As the completion of the Acquisition, the Disposal, the Possible Disposal, the Equity Transfer, the Placing and the Subscriptions are subject to a number of conditions as stated in the first joint announcement dated 24th May, 2000, shareholders should note that such transactions may or may not proceed. Shareholders and potential investors are advised to exercise extreme caution in dealing in the shares of both Founder and MIT.
DEFINITIONS
"Acquisition" | the acquisition of the entire issued share capital of Founder Data by MIT |
"AdTargeting" | Beijing AdTargeting Inc., a wholly foreign owned enterprise established in the PRC whose registered capital is beneficially owned as to 19.9% by Yahoo! (through Datacom) and as to 80.1% by Founder Data |
"Datacom" | Datacom Developments Limited, a company incorporated in the British Virgin Islands and a wholly-owned subsidiary of Yahoo! which directly owns a 19.9% interest in AdTargeting |
"Disposal" | the disposal from MIT to Ricwinco of the entire issued share capital of Management Investment & Technology International Inc. and the assignment of the interest in the indebtedness due to MIT by the MITI Group |
"Enlarged Group" | MIT and its subsidiaries immediately following Transaction Completion Date, including the Yung Wen Group, the MITC Group, the Founder Data Group and Datacom but excluding the MITI Group |
"Equity Transfer" | the transfer of a 19.9% interest in AdTargeting to be effected by the sale of its 100% interest in Datacom by Yahoo! to MIT |
"Founder" | Founder Holdings Limited |
"Founder Data" | Founder Data Corporation International Limited |
"Founder Data Group" | Founder Data and its subsidiaries and associated companies, namely an 80.1% interest in Beijing AdTargeting Inc., a 100% interest in Founder EC-Media Limited, a 100% interest in Founder EC-Tech Limited and a 60% interest in Founder E-Town Limited, a 40% interest in Founder iASPEC Limited, and a 40% interest in MC.Founder Limited |
"Group" | MIT and its subsidiaries |
"MIT" | Management Investment & Technology (Holdings) Limited |
"MITC Group" | all of those companies which are subsidiaries of MIT except (i) the MITI Group and (ii) the Yung Wen Group before the Transaction Completion Date |
"MITI Group" | Management Investment & Technology International Inc. (a wholly-owned subsidiary of MIT), its subsidiaries and associated companies as at the Transaction Completion Date |
"Placing" | the placing of 75,560,000 new Shares in aggregate at a price of HK$1.00 per Share |
"Possible Disposal" | the possible sale by MIT to Ricwinco of its interest in the entire issued share capital of Yung Wen Investment & Finance Limited |
"Ricwinco" | Ricwinco Investment Limited, the controlling shareholder of MIT |
"Share(s)" | share(s) of HK$0.10 each in the share capital of MIT |
"Subscriptions" | the subscription of an aggregate of 31,000,000 new Shares by Founder and Mr.
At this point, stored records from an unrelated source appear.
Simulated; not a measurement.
{"formula": "HgAsP", "space_group": "P3m1", "property": "dielectric response", "method": {"name": "r²SCAN perturbation theory for the field, and r²SCAN+rVV10 finite displacements for the vibrations, at 0 K", "program": "dft", "known_error": "In our tests against measurements, in r²SCAN, electronic permittivities of main-group and closed-shell compounds were typically 4% too high (65 crystals), and static ones under 20 were 4% off (85, mostly measured at room temperature)."}, "notes": ["In our tests on crystals that have gaps under 1.5 eV and no Pb or Bi, the electronic permittivity was up to 40% off.", "The indices and the reflectance, at normal incidence, hold well below the gap and above the vibrations, and the polarisability is by Clausius and Mossotti's relation. A single permittivity is a mean over directions, and the single index and the reflectance follow from the mean electronic permittivity. The principal indices are listed lowest first, and the birefringence is their spread.", "Tensors have x along a and y in the plane of a and b, and a Born tensor is that of the atom at its site's listed position, with a row for each direction of the field.", "The listed frequencies are harmonic, at Γ and transverse, with each degenerate set given once. Stability away from Γ wasn't calculated.", "The static permittivity is for a cell that keeps its shape, so it leaves out any part from a piezoelectric strain.", "The values leave out spin–orbit coupling.", "The remaining notes are on the crystal's structure and ground state.", "Without spin–orbit coupling, a narrow gap in r²SCAN+rVV10 of a compound of Sb, Te, Hg or Tl can be too wide as well as too narrow."], "caution": "Some of these results are doubtful; see the notes after them.", "values": {"static_permittivity": 13.8, "electronic_permittivity": 13.6, "ionic_permittivity": 0.18, "refractive_index": 3.69, "principal_refractive_indices": [3.264, 3.892, 3.892], "birefringence": 0.628, "reflectance_below_the_gap": 0.329, "electronic_polarisability_Å3_per_formula_unit": 14.4, "static_permittivity_tensor": [[15.3, 0, 0], [0, 15.3, 0], [0, 0, 10.8]], "electronic_permittivity_tensor": [[15.1, 0, 0], [0, 15.1, 0], [0, 0, 10.7]], "born_charges_e": [{"site": "Hg", "mean": -0.02, "tensor": [[0.06, 0, 0], [0, 0.06, 0], [0, 0, -0.19]]}, {"site": "As", "mean": 0.32, "tensor": [[0.36, 0, 0], [0, 0.36, 0], [0, 0, 0.22]]}, {"site": "P", "mean": -0.29, "tensor": [[-0.42, 0, 0], [0, -0.42, 0], [0, 0, -0.03]]}], "infrared_active_frequencies_cm-1": [15, 46, 340, 429], "permittivity_that_each_adds": [0.1, 0.05, 0.03, 0.0], "other_optical_frequencies_cm-1": [], "highest_polar_longitudinal_frequency_cm-1": 429}, "structure": {"cell": {"a": 3.414, "c": 7.417}, "sites": [["Hg", "1a", 0, 0, 0], ["As", "1b", "1/3", "2/3", 0.4239], ["P", "1c", "2/3", "1/3", 0.6001]], "relaxed_in": "r²SCAN+rVV10", "starting_structure": "a calculated one from the Alexandria database"}, "ground_state": {"method": "r²SCAN+rVV10", "program": "dft", "energy_above_hull_meV_per_atom": 66, "magnetic_order": "none"}, "notes_on_the_results": {"notes": ["The least direct gap is only 1.11 eV in r²SCAN+rVV10, whose gaps are usually too narrow, so the electronic permittivity and the figures that grow with it may be too large. In our tests r²SCAN's ε∞ was 7% above measurement in GaAs, but 29% in Cu₂O, whose band edge has d states.", "Of the 0.18 that the ions add to the mean permittivity, 0.10 comes from the vibration at 15 cm⁻¹ (kinetic energy 46% As, 35% Hg and 19% P), 0.05 from that at 46 cm⁻¹ (46% As, 35% Hg and 19% P) and 0.03 from that at 340 cm⁻¹ (71% P and 29% As). The polar vibrations' mean frequency, weighted by what each adds and taken over inverse squares, is 20 cm⁻¹.", "The lowest optical vibration's kinetic energy is 46% As, 35% Hg and 19% P, and the highest one's 71% P and 29% As.", "The lowest frequency is too near zero to tell whether the crystal would distort, since for such a vibration a real one under 20 cm⁻¹ can't be told from an imaginary one."]}, "run_times": {"this_property": ["r²SCAN+rVV10 finite-difference Γ-point phonons with their ground state (3 atoms, 405 k-points): 14 s on 16 vCPUs (AMD EPYC).", "r²SCAN DFPT permittivity and Born charges with their ground state (3 atoms, 405 k-points, 1,944-point k-mesh for the density and further k-points of its own for the field's response): 2.4 min on 4 vCPUs (AMD EPYC).", "Together these used 13 vCPU-minutes."]}}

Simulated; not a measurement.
{"formula": "ScTiRu2", "space_group": "Fm-3m", "property": "relaxed structure and formation energy", "method": {"name": "r²SCAN", "program": "dft", "known_error": "On alloys and other crystals with few anions or none in our tests, it missed measured formation enthalpies by 0.05 eV per atom and volumes by 1.5% on average. Its competing phases and elements may have used one too. Put on one zero, their energies agreed within 0.13 meV per atom in nine of ten, but about one magnetic run in fifty ended in another state."}, "notes": ["A learned potential took the relaxation's first steps, and DFT finished it. No distortion of lower symmetry was looked for, except any that an order of spins or orbitals brings, so the crystal may be unstable against one.", "The hull is built from a list of measured and predicted phases of these elements, in the same method. Most of those were relaxed by a learned potential and then loosely by DFT, which in a few left the potential's cell as it was.", "In our tests the cohesive energies of 22 transition metals missed by 0.4 eV per atom on average, and a compound carries its elements' errors in proportion.", "The states at the Fermi level are averaged over about 0.1 eV.", "The formation energy is relative to hcp Sc (ferromagnetic in r²SCAN, unlike the real metal; the moments lower that metal by about 40 meV per Sc atom), ω-Ti (lower in r²SCAN than its usual form) and hcp Ru.", "The relaxed crystal is itself among the listed phases, one from the Materials Project."], "caution": "Some of these results are doubtful; see the notes after them.", "values": {"formation_energy_eV_per_atom": -0.702, "energy_above_hull_meV_per_atom": 23, "cohesive_energy_eV_per_atom": 6.03, "band_gap_eV": 0.0, "states_at_fermi_level_per_eV_per_atom": 0.5, "unenhanced_sommerfeld_coefficient_mJ_per_K2_per_mol_of_atoms": 1.17, "density_g_per_cm3": 8.03, "volume_Å3_per_atom": 15.25, "magnetic_order": "none", "dimensions_of_bonding": 3, "is_polar": false, "nearest_neighbours_Å": {"Sc–Ru": 2.71, "Ti–Ru": 2.71}, "neighbours": {"Sc": "8 Ru at 2.71 Å and 6 Ti at 3.12 Å", "Ti": "8 Ru at 2.71 Å and 6 Sc at 3.12 Å", "Ru": "4 Ti at 2.71 Å, 4 Sc at 2.71 Å and 6 Ru at 3.12 Å"}, "lowest_mixture_of_other_formulas": [{"formula": "ScTi2Ru3", "space_group": "P4/mmm", "share_of_atoms": 0.75, "formation_energy_eV_per_atom": -0.773, "structure_is_from": "OQMD"}, {"formula": "ScRu", "space_group": "Pm-3m", "share_of_atoms": 0.25, "formation_energy_eV_per_atom": -0.559, "structure_is_from": "the Materials Project"}], "energy_above_that_mixture_meV_per_atom": 18}, "structure": {"cell": {"a": 6.248}, "sites": [["Sc", "4a", 0, 0, 0], ["Ti", "4b", 0.5, 0.5, 0.5], ["Ru", "8c", 0.25, 0.25, 0.25]], "relaxed_in": "r²SCAN", "before_relaxation": {"source": "a calculated one from the Materials Project", "space_group": "Fm-3m", "cell": {"a": 6.258}, "sites": [["Sc", "4a", 0, 0, 0], ["Ti", "4b", 0.5, 0.5, 0.5], ["Ru", "8c", 0.25, 0.25, 0.25]]}}, "notes_on_the_results": {"notes": ["The crystal lies 23 meV per atom above another structure of this formula, one from OQMD in space group P4/mmm. That structure has a formation energy of −0.725 eV per atom and 15.3 Å³ per atom, and is listed with 4 atoms in its primitive cell. On its own mesh of k-points, that structure's gap is zero in r²SCAN.", "No lower state came from starting with parallel or opposed spins."]}, "run_times": {"relaxation_and_ground_state": ["The learned potential PET-MAD, first guess at the structure, which DFT may not use (4 atoms): 8 s on 4 vCPUs (AMD EPYC).", "r²SCAN single point, 7 runs: from 4 s (4 atoms, 5×5×5 k-mesh, spin-polarised) to 9 s (4 atoms, 8×8×8 k-mesh, spin-polarised, light settings) on 4 vCPUs (Intel Xeon), summing to 43 s.", "r²SCAN relaxation, 2 runs (4 atoms): 5 s (9×9×9 k-mesh, 5 steps) and 14 s (15×15×15 k-mesh, 4 steps) on 4 vCPUs (Intel Xeon 6975P-C).", "r²SCAN single point with band energies (4 atoms, 9×9×9 k-mesh, bands at 132 k-points): 5 s on 4 vCPUs (Intel Xeon 6975P-C).", "Together these used 5.0 vCPU-minutes."]}}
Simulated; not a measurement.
{"formula": "InSb2Te4", "space_group": "Cmcm", "property": "relaxed structure and formation energy", "method": {"name": "r²SCAN+rVV10", "program": "dft"}, "notes": ["A learned potential took the relaxation's first steps, and DFT finished it. No distortion of lower symmetry was looked for, except any that an order of spins or orbitals brings, so the crystal may be unstable against one.", "The values with spin–orbit coupling rest on a further run, with no atom moved. All the others leave it out.", "The hull is built from a list of measured and predicted phases of these elements, in the same method. Most of those were relaxed by a learned potential and then loosely by DFT, which in a few left the potential's cell as it was.", "The states at the Fermi level are averaged over about 0.1 eV.", "A label such as Te1 counts that element's sites, in the structure's order.", "The formation energy is relative to fcc In, rhombohedral Sb and trigonal Te."], "caution": "Some of these results are doubtful; see the notes after them.", "structure": {"cell": {"a": 4.233, "b": 14.183, "c": 14.919}, "sites": [["In", "4c", 0, 0.0981, 0.25], ["Sb", "8f", 0, 0.3604, 0.062], ["Te", "4a", 0, 0, 0], ["Te", "4c", 0, 0.4534, 0.25], ["Te", "8f", 0, 0.2782, 0.625]], "relaxed_in": "r²SCAN+rVV10", "before_relaxation": {"source": "a calculated one from the Alexandria database", "space_group": "Cmcm", "cell": {"a": 4.277, "b": 14.431, "c": 15.083}, "sites": [["In", "4c", 0, 0.0963, 0.25], ["Sb", "8f", 0, 0.3605, 0.0618], ["Te", "4a", 0, 0, 0], ["Te", "4c", 0, 0.4524, 0.25], ["Te", "8f", 0, 0.277, 0.6238]]}}, "values": {"formation_energy_eV_per_atom": -0.124, "energy_above_hull_meV_per_atom": 103, "cohesive_energy_eV_per_atom": 2.73, "band_gap_eV": 0.0, "states_at_fermi_level_per_eV_per_atom": 0.38, "unenhanced_sommerfeld_coefficient_mJ_per_K2_per_mol_of_atoms": 0.9, "density_g_per_cm3": 6.44, "volume_Å3_per_atom": 31.99, "magnetic_order": "none", "formation_energy_with_spin_orbit_eV_per_atom": -0.119, "band_gap_with_spin_orbit_eV": 0.0, "states_at_fermi_level_with_spin_orbit_per_eV_per_atom": 0.4, "dimensions_of_bonding": 3, "is_polar": false, "nearest_neighbours_Å": {"In–Te": 2.95, "Sb–Te": 3.02}, "neighbours": {"In": "6 Te (2 at 2.95 and 4 at 3.32 Å, the nearest two 92° apart) [2 more Te at 3.98 Å]", "Sb": "6 Te (1 at 3.02, 4 at 3.04 and 1 at 3.10 Å) [SbTe₆ octahedron]", "Te1": "4 Sb at 3.04 Å", "Te2": "2 In at 2.95 Å and 2 Sb at 3.10 Å", "Te3": "3 Sb (1 at 3.02 and 2 at 3.04 Å) and 2 In at 3.32 Å"}, "lowest_mixture_of_other_formulas": [{"formula": "Sb8Te9", "space_group": "R-3m", "share_of_atoms": 0.405, "formation_energy_eV_per_atom": -0.115}, {"formula": "In2Te3", "space_group": "Cc", "share_of_atoms": 0.357, "formation_energy_eV_per_atom": -0.42, "structure_is_from": "our own calculations"}, {"formula": "Sb2Te3", "space_group": "R-3m", "share_of_atoms": 0.238, "formation_energy_eV_per_atom": -0.128, "structure_is_from": "the Materials Project"}], "energy_above_that_mixture_meV_per_atom": 103}, "notes_on_the_results": {"notes": ["Through its 6 Te, In shares faces with 2 In, edges with 2 Sb, and corners with 12 Sb. Through its 6 Te, Sb shares edges with 1 In and 5 Sb, and corners with 6 In and 3 Sb (Sb–Te–Sb 130 to 180°).", "Another structure of this formula, one from Alexandria in space group R-3m, lies 67 meV per atom below the crystal. That structure has a formation energy of −0.190 eV per atom and 31.8 Å³ per atom, and is listed with 7 atoms in its primitive cell. On its own mesh of k-points, that structure's gap is zero in r²SCAN+rVV10.", "No moments survive from a start with parallel spins."], "on_the_method": {"known_error": "On compounds with a large volume per atom in our tests, it missed measured formation enthalpies by 0.06 eV per atom and volumes by 1.7% on average. Its competing phases and elements may have used any of our builds. Put on one zero, their energies agreed within 0.13 meV per atom in nine of ten, but about one magnetic run in fifty ended in another state."}}, "run_times": {"relaxation_and_ground_state": ["The learned potential PET-MAD, first guess at the structure, which DFT may not use (14 atoms): 15 s on 4 vCPUs (Intel Xeon).", "r²SCAN+rVV10 single point, 2 runs (14 atoms): 17 s (80 k-points, light settings) and 29 s (24 k-points, spin-polarised) on 4 vCPUs (AMD EPYC).", "r²SCAN+rVV10 single point, 2 runs (14 atoms): 13 s (80 k-points, spin-polarised, light settings) and 14 s (192 k-points) on 16 vCPUs (AMD EPYC).", "r²SCAN+rVV10 relaxation (14 atoms, 96 k-points, 6 steps): 20 s on 16 vCPUs (AMD EPYC).", "r²SCAN+rVV10 single point with band energies (14 atoms, 96 k-points, bands at 130 k-points): 20 s on 16 vCPUs (AMD EPYC).", "r²SCAN+rVV10 single point with density of states (14 atoms, 40 k-points, 320-point k-mesh for the density of states): 13 s on 16 vCPUs (AMD EPYC).", "r²SCAN+rVV10+SOC single point with density of states (14 atoms, 40 k-points, 320-point k-mesh for the density of states): 48 s on 16 vCPUs (AMD EPYC).", "Together these used 38 vCPU-minutes."]}}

Cheung Shuen Lung, a director of Founder, at HK$1.00 per Share |
"Transaction Completion Date" | the date on which the Acquisition, the Disposal, the Equity Transfer, the Placing and the Subscriptions will be completed |
"Whitewash Waiver" | a waiver from the general offer obligation pursuant to Note 1 of the Notes on dispensations from Rule 26 of the Hong Kong Code on Takeovers and Mergers |
"Yahoo!" | Yahoo! Inc., a United States corporation incorporated in the State of Delaware whose shares are listed on NASDAQ and an independent third party of MIT |
"Yung Wen Group" | Yung Wen Investment & Finance Limited and its subsidiaries and associated companies as at completion of the Possible Disposal |
By the Order of the Board of Founder Holdings Limited Cheung Shuen Lung President |
By the Order of the Board of Management Investment & Technology (Holdings) Limited Richard Chih Shin Yung Chairman |
Hong Kong, 9th September, 2000
The directors of Founder and MIT jointly and severally accept full responsibility for the accuracy of the information contained in this announcement and confirm, having made all reasonable enquiries, that to the best of their knowledge, their opinions expressed in this announcement have been arrived at after due and careful consideration and there are no other facts not contained in this announcement, the omission of which would make any of their statements in this announcement misleading.
Please also refer to the published version of this announcement in Hong Kong iMail, Hong Kong Economic Journal and Hong Kong Economic Times.